Investing.com -- Gold futures retreated on Friday amid heavy profit taking, after soaring as much as $50 an ounce over the previous two sessions following dovish comments from the Federal Reserve on the timing of future interest rate hikes earlier in the week.
On the Comex division of the New York Mercantile Exchange, gold for April delivery traded between $1,248.60 and $1,267.60 an ounce before settling at 1,252.20, down 12.80 or 1.01% to 1,252.20. It came one day after gold surged nearly 2.5%, enjoying its strongest one-day move on the month. For the week, gold closed slightly lower during a volatile, choppy period of trading. Since hitting 13-month highs late last week, gold has closed lower in five of the last six sessions.
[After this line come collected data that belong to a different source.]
DFT results

| Crystal | Space group | System | Method | Remark | Result | observed |
|---|---|---|---|---|---|---|
| L10 AgAu | P4/mmm | under uniaxial strain of +3% in the [100] direction | DFT (PBE) | - | density of states within about 0.2 eV of the Fermi level 0.295 states/eV per atom; mean Fermi velocity 12.50 10⁵ m/s; energy relative to the unstrained cell 2.490 meV/atom; uniaxial stress, positive in tension 1.555 GPa | - |
| Ti₃HfO₈ | P2/c | P2/c-ordered, unlike-pair fraction 25% | DFT (PBE) | doubtful: it includes the strain energy of another functional's geometry | energy relative to the C222 order -0.913 meV/atom | - |
| CeLaCu4 | F-43m | - | PET-OMat-S (machine-learned potential) | without LO-TO splitting | highest zone-center phonon 176 cm-1 | - |
| GaIn₄Sb₅ | Cm | - | DFT (PBE) | - | volume 35 Å³/atom | - |
| NbHf₃O₈ | P4̄m2 | pressure: 6 GPa | DFT (r2SCAN) | - | volume 11 Å³/atom | - |
| ScB₄As₅ | R3m | - | PET-OMat-S (machine-learned potential) | - | lowest optical phonon at the zone centre (negative if imaginary) -89.22 cm⁻¹ | - |
| cubic perovskite SrFeO3 | Pm-3m | no spin | DFT (PBEsol) | - | volume 11 Å³/atom | - |
| Nb₃HfN₄ | R3̄m | pressure: 6 GPa | DFT (PBEsol) | - | volume 11 Å³/atom | - |
| MoTiSnSe₆ | Cm | - | rev-vdW-DF2 | - | volume 23 Å³/atom | - |
| AlB₂N₃ | Cmc2₁ | - | HSE06+D3(BJ) | - | calculated smallest direct gap 5.779 eV | - |
| MoTaV₂C₄ | C2/m | - | DFT (r2SCAN) | - | density of states within about 0.2 eV of the Fermi level 0.429 states/eV per atom | - |
| GaGdGe | P6̄m2 | - | DFT (r2SCAN) | - | mean Fermi velocity 5.148 10⁵ m/s; largest spin moment on one atom 6.812 μB | - |
| In₃AlGa₄P₈ | R3m | - | MACE-MPA-0 (machine-learned potential) | - | volume 23 Å³/atom | - |
| CoPd₅Si₂Ge | Pm | - | DFT (PBEsol) | - | lattice constant a 6.290 Å; lattice constant b 3.519 Å; lattice constant c 6.364 Å; density 9.724 g/cm³; mean distance to the nearest neighbour 2.390 Å; β of the conventional cell 119.3 ° | - |
| stannite-type CZTSe | - | - | DFT (PBEsol) | - | volume 23 Å³/atom | volume = 22.93 Å³/atom (diffraction) |
| SnHfZn₂N₄ | Pc | pressure: 4 GPa | DFT (PBE) | - | electron effective mass 0.21 m_e | - |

Nevertheless, the precious metal is still up by more than 17% since the start of the year and is on pace for its best opening quarter in 30 years.
Gold likely gained support at $1,063.20, the low from January 4 and was met with resistance at $1,280.70, the high from Mar. 11.
Metal traders could be looking forward to a quiet weekend, following a volatile stretch spurred by key interest rate decisions from four of the world's top central banks over the last 10 days. On Wednesday, the Federal Open Market Committee (FOMC) sent the dollar spiraling to five-month lows against the euro, by lowering its interest rate forecast through 2018. Citing increased global financial and economic risks and a soft inflation outlook, the Fed held the target range on its benchmark Federal Funds Rate at 0.25-0.50% for the second consecutive meeting. More importantly, the U.S. central bank slashed its year-end projection for the Fed Funds Rate to 0.88%, signifying two rate hikes for the remainder of the year.
After raising short-term interest rates in December for the first time in nearly a decade, the FOMC said in its median forecasts that it could hike rates as much as four times in 2016. Any rate hikes by the Fed this year are viewed as bearish for gold, which struggles to compete with high yield bearing assets in periods of rising rates.
Elsewhere, the Dow Jones Industrial Average rose steadily on Friday to reach fresh 2016 yearly highs. U.S. stocks are on pace for their fifth consecutive weekly gain, their longest winning streak in two years. The massive rally in global equities has dampened gold's appeal as safe-haven asset.
The U.S. Dollar Index, which measures the strength of the greenback versus a basket of six other major currencies, gained more than 0.30% to an intraday high of 95.14.
Dollar-denominated commodities such as gold become more expensive for foreign purchasers when the dollar appreciates.
Silver for May delivery plunged 0.268 or 1.67% to 15.765 an ounce.
Copper for May delivery lost 0.009 or 0.37% to 2.283 a pound.